A blogger known as Yaxuecao posted the audio of a conversation he said he had held early on Friday morning with Chen’s nephew and neighbor, Chen Kegui, who said the the township chief had detained his father (Chen’s brother) in a raid on their family home that he had tried to repel with two knives. Chen Kegui is also thought to have been arrested now.

Chen did not say in his video how he had escaped the close surveillance to which he had been subjected, but one of his most prominent supporters, He Peirong, announced on her microblog account that she had picked Chen up and driven him to Beijing.

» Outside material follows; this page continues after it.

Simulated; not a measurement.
{"formula": "Sr2Zn2As3", "space_group": "C2/m", "property": "infrared spectrum", "method": {"name": "r²SCAN, from the harmonic vibrations at Γ and the Born charges", "program": "dft", "known_error": "In our tests of r²SCAN on 200 measured infrared and Raman lines of 41 crystals, half of the frequencies were within 1.6% and nine in ten within 7%, soft ones worst, but no intensity was compared with a measurement."}, "notes": ["By symmetry, the optical modes are 14Ag + 7Bg, seen in Raman spectra alone; and 6Au + 12Bu, seen in infrared spectra alone.", "Only a few kinds of bond are examined in naming a mode's motion, so it may also stretch others.", "The lines are at their harmonic, transverse frequencies. Stability away from Γ wasn't calculated. Intensities are areas, averaged over directions and for a mole of the formula as it's written. A relative one has the largest as 100, and is null where symmetry forbids the line. Brackets give the direction of the field that is absorbed. Only the main shares of the kinetic energy are given."], "caution": "The crystal's structure or ground state is in some doubt; see the notes after the results.", "structure": {"cell": {"a": 16.28, "b": 4.28, "c": 11.967, "beta": 126.31}, "sites": [["Sr", "4i", 0.1069, 0, 0.4505], ["Sr", "4i", 0.2337, 0, 0.8369], ["Zn", "4i", 0.0879, 0, 0.1493], ["Zn", "4i", 0.4618, 0, 0.187], ["As", "4i", 0.109, 0, 0.9563], ["As", "4i", 0.3498, 0, 0.7059], ["As", "4i", 0.4252, 0, 0.3751]], "relaxed_in": "r²SCAN", "starting_structure": "a measured one from the Crystallography Open Database"}, "values": {"infrared_active_lines": 18, "strongest_line_cm-1": 170, "its_intensity_km_per_mol": 389, "total_intensity_km_per_mol": 1712, "highest_polar_longitudinal_frequency_cm-1": 222, "lines": [{"frequency_cm-1": 63, "symmetry": "Bg", "relative_intensity": null, "raman_active": true, "kinetic_energy": "As 53%, Sr 29%, Zn 19%"}, {"frequency_cm-1": 63, "symmetry": "Ag", "relative_intensity": null, "raman_active": true, "kinetic_energy": "Zn 55%, As 35%"}, {"frequency_cm-1": 65, "symmetry": "Bg", "relative_intensity": null, "raman_active": true, "kinetic_energy": "Zn 43%, As 41%, Sr 16%"}, {"frequency_cm-1": 72, "symmetry": "Bu (⊥ b)", "relative_intensity": 3, "raman_active": false, "kinetic_energy": "Sr 57%, Zn 29%"}, {"frequency_cm-1": 81, "symmetry": "Au (∥ b)", "relative_intensity": 0, "raman_active": false, "kinetic_energy": "As 49%, Zn 40%"}, {"frequency_cm-1": 83, "symmetry": "Ag", "relative_intensity": null, "raman_active": true, "kinetic_energy": "Sr 38%, Zn 37%, As 25%"}, {"frequency_cm-1": 83, "symmetry": "Bg", "relative_intensity": null, "raman_active": true, "kinetic_energy": "As 62%, Zn 35%"}, {"frequency_cm-1": 88, "symmetry": "Au (∥ b)", "relative_intensity": 0, "raman_active": false, "kinetic_energy": "Sr 51%, As 36%"}, {"frequency_cm-1": 92, "symmetry": "Ag", "relative_intensity": null, "raman_active": true, "kinetic_energy": "Sr 41%, As 31%, Zn 28%"}, {"frequency_cm-1": 96, "symmetry": "Ag", "relative_intensity": null, "raman_active": true, "kinetic_energy": "Sr 76%"}, {"frequency_cm-1": 102, "symmetry": "Au (∥ b)", "relative_intensity": 0, "raman_active": false, "kinetic_energy": "Sr 49%, Zn 34%, As 17%"}, {"frequency_cm-1": 102, "symmetry": "Bu (⊥ b)", "relative_intensity": 0, "raman_active": false, "kinetic_energy": "As 50%, Zn 30%, Sr 20%"}, {"frequency_cm-1": 103, "symmetry": "Bu (⊥ b)", "relative_intensity": 6, "raman_active": false, "kinetic_energy": "Zn 52%, Sr 26%, As 22%"}, {"frequency_cm-1": 106, "symmetry": "Bg", "relative_intensity": null, "raman_active": true, "kinetic_energy": "Sr 81%"}, {"frequency_cm-1": 108, "symmetry": "Ag", "relative_intensity": null, "raman_active": true, "kinetic_energy": "Zn 59%, As 26%, Sr 15%"}, {"frequency_cm-1": 118, "symmetry": "Bg", "relative_intensity": null, "raman_active": true, "kinetic_energy": "Sr 65%, As 22%"}, {"frequency_cm-1": 119, "symmetry": "Bu (⊥ b)", "relative_intensity": 8, "raman_active": false, "kinetic_energy": "Zn 64%, Sr 20%, As 16%"}, {"frequency_cm-1": 122, "symmetry": "Bu (⊥ b)", "relative_intensity": 47, "raman_active": false, "kinetic_energy": "Sr 58%, As 33%"}, {"frequency_cm-1": 124, "symmetry": "Ag", "relative_intensity": null, "raman_active": true, "kinetic_energy": "Zn 47%, Sr 27%, As 26%"}, {"frequency_cm-1": 131, "symmetry": "Ag", "relative_intensity": null, "raman_active": true, "kinetic_energy": "Sr 74%, As 22%"}, {"frequency_cm-1": 131, "symmetry": "Bu (⊥ b)", "relative_intensity": 3, "raman_active": false, "kinetic_energy": "As 50%, Sr 40%"}, {"frequency_cm-1": 133, "symmetry": "Au (∥ b)", "relative_intensity": 20, "raman_active": false, "kinetic_energy": "Sr 48%, As 44%"}, {"frequency_cm-1": 143, "symmetry": "Bu (⊥ b)", "relative_intensity": 73, "raman_active": false, "kinetic_energy": "As 60%, Sr 25%", "motion": "stretches Zn–As"}, {"frequency_cm-1": 146, "symmetry": "Ag", "relative_intensity": null, "raman_active": true, "kinetic_energy": "Sr 63%, As 23%"}, {"frequency_cm-1": 152, "symmetry": "Bu (⊥ b)", "relative_intensity": 65, "raman_active": false, "kinetic_energy": "Sr 52%, As 39%"}, {"frequency_cm-1": 154, "symmetry": "Ag", "relative_intensity": null, "raman_active": true, "kinetic_energy": "As 54%, Zn 33%", "motion": "stretches Zn–As"}, {"frequency_cm-1": 159, "symmetry": "Bu (⊥ b)", "relative_intensity": 8, "raman_active": false, "kinetic_energy": "As 58%, Zn 26%, Sr 16%"}, {"frequency_cm-1": 170, "symmetry": "Au (∥ b)", "relative_intensity": 100, "raman_active": false, "kinetic_energy": "As 54%, Zn 42%", "motion": "stretches Zn–As"}, {"frequency_cm-1": 172, "symmetry": "Ag", "relative_intensity": null, "raman_active": true, "kinetic_energy": "As 67%, Sr 19%", "motion": "stretches Zn–As"}, {"frequency_cm-1": 173, "symmetry": "Bg", "relative_intensity": null, "raman_active": true, "kinetic_energy": "As 60%, Zn 37%", "motion": "stretches Zn–As"}, {"frequency_cm-1": 180, "symmetry": "Bu (⊥ b)", "relative_intensity": 7, "raman_active": false, "kinetic_energy": "As 60%, Zn 36%", "motion": "stretches Zn–As"}, {"frequency_cm-1": 187, "symmetry": "Ag", "relative_intensity": null, "raman_active": true, "kinetic_energy": "As 74%, Zn 18%", "motion": "stretches Zn–As"}, {"frequency_cm-1": 190, "symmetry": "Au (∥ b)", "relative_intensity": 24, "raman_active": false, "kinetic_energy": "As 58%, Zn 38%", "motion": "stretches Zn–As"}, {"frequency_cm-1": 190, "symmetry": "Bg", "relative_intensity": null, "raman_active": true, "kinetic_energy": "As 54%, Zn 41%", "motion": "stretches Zn–As"}, {"frequency_cm-1": 193, "symmetry": "Bu (⊥ b)", "relative_intensity": 54, "raman_active": false, "kinetic_energy": "As 63%, Zn 29%", "motion": "stretches Zn–As"}, {"frequency_cm-1": 200, "symmetry": "Ag", "relative_intensity": null, "raman_active": true, "kinetic_energy": "As 60%, Zn 29%", "motion": "stretches Zn–As"}, {"frequency_cm-1": 208, "symmetry": "Ag", "relative_intensity": null, "raman_active": true, "kinetic_energy": "As 49%, Zn 49%", "motion": "stretches Zn–As"}, {"frequency_cm-1": 211, "symmetry": "Bu (⊥ b)", "relative_intensity": 22, "raman_active": false, "kinetic_energy": "As 49%, Zn 42%", "motion": "stretches Zn–As"}, {"frequency_cm-1": 241, "symmetry": "Ag", "relative_intensity": null, "raman_active": true, "kinetic_energy": "As 94%", "motion": "stretches As–As"}]}, "ground_state": {"method": "r²SCAN", "program": "dft", "energy_above_hull_meV_per_atom": 0, "magnetic_order": "none"}, "notes_on_the_results": {"notes": ["The Born charges, as means over directions and each element's atoms, are 2.45 for Sr, 1.82 for Zn and −2.85 for As. A line's dipole needn't follow from the mean Born charges, since their principal values run from 1.93 to 3.30 for Sr, from 1.13 to 2.17 for Zn and from −3.44 to −2.00 for As.", "The remaining notes are on the crystal's structure and ground state.", "In r²SCAN, a gap as narrow as this crystal's is often half the real one, or less."]}, "run_times": {"this_property": ["r²SCAN DFPT Γ-point phonons, permittivity and Born charges with their ground state (14 atoms, 120 k-points, further k-points of its own for the field's response): 12 s on one H100 GPU."]}}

Ms. He’s telephone was unreachable on Friday, and she had reportedly been arrested at her home in Nanjing, in southern China.

In his 15-minute video statement, Chen gave details of his illegal detention and of beatings he said he, his wife and mother had suffered. He accused a number of policemen and local officials by name and said he had been told by one that “we do not need to obey the law or legal procedure and there is nothing you can do about it.”

Chen said his guards had told him that elaborate security arrangements to keep him in isolation, employing more than 80 guards, had cost the local government 60 million RMB ($9.5 million.) “The taxes that ordinary citizens pay should not be misused by law-breaking local officials to persecute people and ruin our party’s image,” Chen said, referring to the ruling Communist Party.